RLSTC vs. Q-RLSTC: Technical Comparison¶

A side-by-side analysis across 13 dimensions, covering architecture, design decisions, and all four Q-RLSTC versions (A, B, C, D).

1. Architecture Overview¶

[!IMPORTANT] The "RLSTC" column below describes the original RLSTC paper's architecture (SGD, soft-update, single DQN). For controlled experiments, the classical MLP baselines intentionally mirror Q-RLSTC's training setup (SPSA, hard-copy, Double DQN) so that the function approximator is the only independent variable. See Experimental Design for the controlled comparison specification.

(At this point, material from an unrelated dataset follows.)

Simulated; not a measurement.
{"formula": "LaMnF7", "space_group": "P2_1/c", "property": "magnetic ground state among collinear orders", "method": {"name": "r²SCAN+U (U = 1.7 eV on Mn)", "program": "dft", "known_error": "On oxides and halides with a U in our tests, it told rightly whether a magnet has a net moment or is an antiferromagnet in 158 of 184, missed measured ordered moments by 0.3 μB on average, and gave an order to 10 of 11 that really have none. Its competing phases and elements may have used one too. Put on one zero, their energies agreed within 0.13 meV per atom in nine of ten, but about one magnetic run in fifty ended in another state."}, "notes": ["The moments are spins alone, and a site's is that within a sphere whose radius is about 0.4 of its atom's shortest bond.", "In our tests on five chlorides and bromides, the gap in r²SCAN with a U was up to 1.5 eV too narrow. We have tested no fluoride, whose gap may be several eV too narrow."], "caution": "Some of these results are doubtful; see the notes after them.", "values": {"magnetic_order": "antiferromagnetic", "kind_of_order_is_decided_in_this_method": false, "net_moment_μB_per_formula_unit": 0.0, "site_moments_μB": {"Mn": [2.49, -2.49]}, "list_of_orders": [{"order": "the ground state's order (spins opposed in all of the Mn–Mn pairs at 5.34 Å, half at 5.42 Å, all at 5.45 Å and none at 6.11 Å)", "energy_meV_per_magnetic_atom": -0.7}, {"order": "spins opposed in half of the Mn–Mn pairs at 5.34 Å, 1/4 at 5.42 Å, all at 5.45 Å and none at 6.11 Å", "energy_meV_per_magnetic_atom": -0.5}, {"order": "spins opposed in none of the Mn–Mn pairs at 5.34 Å, all at 5.42 Å, half at 5.45 Å and half at 6.11 Å", "energy_meV_per_magnetic_atom": -0.5}, {"order": "spins opposed in half of the Mn–Mn pairs at 5.34 Å, 3/4 at 5.42 Å, half at 5.45 Å and half at 6.11 Å", "energy_meV_per_magnetic_atom": -0.5}, {"order": "parallel spins", "energy_meV_per_magnetic_atom": 0}]}, "structure": {"cell": {"a": 9.113, "b": 5.428, "c": 12.212, "beta": 118.92}, "sites": [["La", "4e", 0.1904, 0.238, 0.2619], ["Mn", "4e", 0.2768, 0.7436, 0.042], ["F", "4e", 0.0407, 0.6297, 0.7237], ["F", "4e", 0.0506, 0.7372, 0.954], ["F", "4e", 0.2673, 0.5616, 0.163], ["F", "4e", 0.2713, 0.0198, 0.1225], ["F", "4e", 0.2888, 0.5728, 0.4234], ["F", "4e", 0.2848, 0.0358, 0.4638], ["F", "4e", 0.4969, 0.2387, 0.3675]], "relaxed_in": "r²SCAN+U (U = 1.7 eV on Mn)", "starting_structure": "a guess, made by putting other elements into another crystal's structure, and relaxing or resizing it with learned potentials"}, "ground_state": {"method": "r²SCAN+U", "program": "dft", "energy_above_hull_meV_per_atom": 0}, "notes_on_the_results": {"notes": ["By their coarse meshes of k-points, the list's energies can be several meV off.", "The lowest orders that were compared lie within 1 meV per magnetic atom of each other, so in this method the crystal would order only below about 10 K, if at all, unless other pairs of spins couple more strongly.", "The magnetic order is undecided, since the lowest states are too close to rank with confidence. One of them has a net moment of 1.5 μB per formula unit, and the values are for another. Spins are opposed in all of the Mn–Mn pairs at 5.34 Å and in half at 5.42 Å. The spins form alternating (100) layers, 3.6 to 4.4 Å apart.", "This is the lowest state found from 14 collinear starts. The list's distances and energies, per Mn, are from rougher runs with fewer k-points, on the structure relaxed from parallel spins. With the full k-points, and relaxed only where that promised a gain, this state lies 0.7 meV per Mn below parallel spins. Relaxing this order promised next to no gain, so its structure is the one to which the parallel start relaxed. The gap depends on the order: in r²SCAN+U and on the same k-points, another state, with a net moment of 1.5 μB per formula unit, has a gap that is 0.09 eV narrower. In the rougher runs, an opposed order at −0.7 meV per Mn has a gap in r²SCAN+U that is 0.16 eV wider than parallel spins'. The list leaves out further states, from −0.5 up."]}}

Dimension	RLSTC (Original Paper)	Q-RLSTC (This Implementation)
Policy network	Classical DQN (TF 1.x / Keras)	VQ-DQN (Qiskit parameterised circuit)
Optimizer	SGD (lr = 0.001)	SPSA / m-SPSA (gradient-free, NISQ-suitable)
Distance / clustering	Incremental IED (custom)	IED (ported) + classical k-means + incremental OD proxy
Loss function	Huber loss	Huber loss (same)
Target network	Soft-update (τ = 0.05)	Periodic hard copy (`target_update_freq`)
Double DQN	No	Yes

2. State Representation¶

Classical RLSTC — 5 Features¶

#	Feature	Source
0	`overall_sim` — OD to nearest cluster centre	`MDP.py`
1	`min_sim` — Minimum per-point similarity	`MDP.py`
2	`segment_len` — Current segment point count	`MDP.py`
3	`traj_progress` — Fraction consumed	`MDP.py`
4	`seg_count` — Segments created so far	`MDP.py`

Q-RLSTC Version A — 5 Features¶

#	Feature	How it differs from RLSTC
0	`od_segment` — Projected OD if we split	Proxy-based, not full IED
1	`od_continue` — Projected OD if we extend	Running average, not global recalc
2	`baseline_cost` — MDL compression score	TRACLUS-inspired, replaces `min_sim`
3	`len_backward` — Normalised segment length	Same concept, different normalisation
4	`len_forward` — Remaining trajectory	Same concept

Q-RLSTC Version B — 8 Features¶

Adds three quantum-native features to Version A:

#	Feature	Rationale
5	`angle_spread` — Variance of arctan-encoded features	Bloch sphere spread
6	`curvature_gradient` — Rate of curvature change	2nd-order geometric signal
7	`segment_density` — Points per unit distance	Congestion without explicit speed

Q-RLSTC Version C — 5D + Memory¶

Same 5 features as Version A, plus a shadow qubit (qubit 0) that persists quantum state across time steps, creating recurrent memory without additional classical features.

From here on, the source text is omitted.